Unity: Fully Self-Supervised Pretraining with Transformers for Recommendation

This repository contains the official implementation of the paper:

Unity: Fully Self-Supervised Pretraining with Transformers for Recommendation Shuang Yang, Yang Yang, Tao Liu, Feng Qi, Kaushik Rangadurai, Luke Simon, Sandeep Pandey

We present Unity, a fully self-supervised learning framework for recommendation. Unity integrates three key components: 1) Unity tokenization, an event-level tokenizer that converts heterogeneous engagement features into a single sequence of compact latent tokens; 2) Pollen, a Transformer architecture designed to program arbitrary interactions in the exponential-polynomial family; and 3) a masked-language model-style self-supervised learning paradigm. We evaluated the framework extensively in both production and public settings and report promising results including multiple production launches that have landed significant topline business metric gains in both organic and ads recommendation. Our early scaling experiments also demonstrate 2.3x-4.9x higher scaling efficiency compared to previously established scaling laws.

> Study questions
1 – Check these three statements against the text on Unity and please say for each whether it agrees, answering yes or no and quoting the deciding words exactly: (a) Unity tokenization works at the level of events; (b) the framework was evaluated only in public settings; (c) Pollen is a Transformer architecture.
2 – According to the text on Unity, how much higher was the scaling efficiency shown by the early scaling experiments, compared to previously established scaling laws?

> Record excerpts
{"compound": "MgSiO3 (magnesium metasilicate)", "space_group": "Cm", "system": "under 10 GPa pressure", "method": "DFT (PBEsol)", "mean electron effective mass [m_e]": 0.39}
{"compound": "CdMg2ZnS3Se", "space_group": "Cm", "method": "GW (G₀W₀@PBE)", "calculated band gap [eV]": 3.21}
{"compound": "ZrGeSi4N8", "space_group": "Pm", "system": "-1.2% biaxial strain in the (001) plane", "method": "DFT (PBE)", "energy relative to the unstrained cell [meV/atom]": 3.766, "mean in-plane stress, positive in tension [GPa]": -4.088}
{"compound": "B2NP", "space_group": "P3m1", "method": "rVV10", "formation energy [eV/atom]": -0.27}
{"compound": "HfTi3VN5", "space_group": "R3m", "method": "r2SCAN meta-GGA", "calculated band gap [eV]": 0.00}
{"compound": "InGaO3", "space_group": "R32", "method": "PET-OMat-S (machine-learned potential)", "volume [Å³/atom]": 11.6, "expt.": "InGaO3 (P63/mmc): volume 11.42 Å³/atom (diffraction)"}
{"compound": "Ba3Fe2WO9", "space_group": "P6_3mc", "method": "PBE+U", "volume [Å³/atom]": 14.1}
{"compound": "Sr2HfZrO6", "space_group": "Fm-3m", "method": "optB88-vdW", "calculated smallest direct gap [eV]": 3.610}
{"compound": "rocksalt calcium telluride", "method": "DFT-LDA", "calculated smallest direct gap [eV]": 2.470}
{"compound": "MgSiN2 (magnesium silicon nitride)", "space_group": "R3m", "system": "-1.5% equibiaxial strain in (0001)", "method": "AM05", "remark": "doubtful", "hole mass (harmonic mean over directions) [m_e]": 0.850}
{"compound": "CrOsO6", "space_group": "P4/mbm", "method": "WC", "density of states within about 0.4 eV of the Fermi level [states/eV per atom]": 0.429}
{"compound": "KLaSn2O6", "space_group": "I-42m", "system": "(001) plane strained biaxially by -2.25%, remaining dimensions unchanged", "method": "MACE-MPA-0 (machine-learned potential)", "energy relative to the unstrained cell [meV/atom]": 14.43, "mean in-plane stress, positive in tension [GPa]": -8.080}
{"compound": "RuSn2", "space_group": "I4/mcm", "system": "under 20 GPa pressure", "method": "DFT (PBEsol)", "volume [Å³/atom]": 17.2, "expt.": "RuSn2 (I4/mcm) at ambient pressure: volume 19.37 Å³/atom (diffraction)"}
{"compound": "Pb2AlNbO6", "space_group": "P4/mmm", "method": "PET-MAD-S 1.6 (machine-learned potential)", "volume [Å³/atom]": 12.2}
{"compound": "FeCrSiGe", "space_group": "P2_1", "system": "+1% equibiaxial strain in (100)", "method": "DFT-LDA", "density of states within about 0.2 eV of the Fermi level [states/eV per atom]": 0.828, "spin polarisation near the Fermi level [%]": -26.58, "largest spin moment on one atom [μB]": 0.895}
{"compound": "Cs2PdC2", "space_group": "P-3m1", "system": "under 1 GPa pressure", "method": "PET-OMat-S (machine-learned potential)", "volume [Å³/atom]": 29.2, "expt.": "Cs2PdC2 (P-3m1) at ambient pressure: volume 29.02 Å³/atom (diffraction)"}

> Responses per task
1 –
(a) Yes: "Unity tokenization, an event-level tokenizer"
(b) No: "in both production and public settings"
(c) Yes: "Pollen, a Transformer architecture"

2 – 2.3x-4.9x higher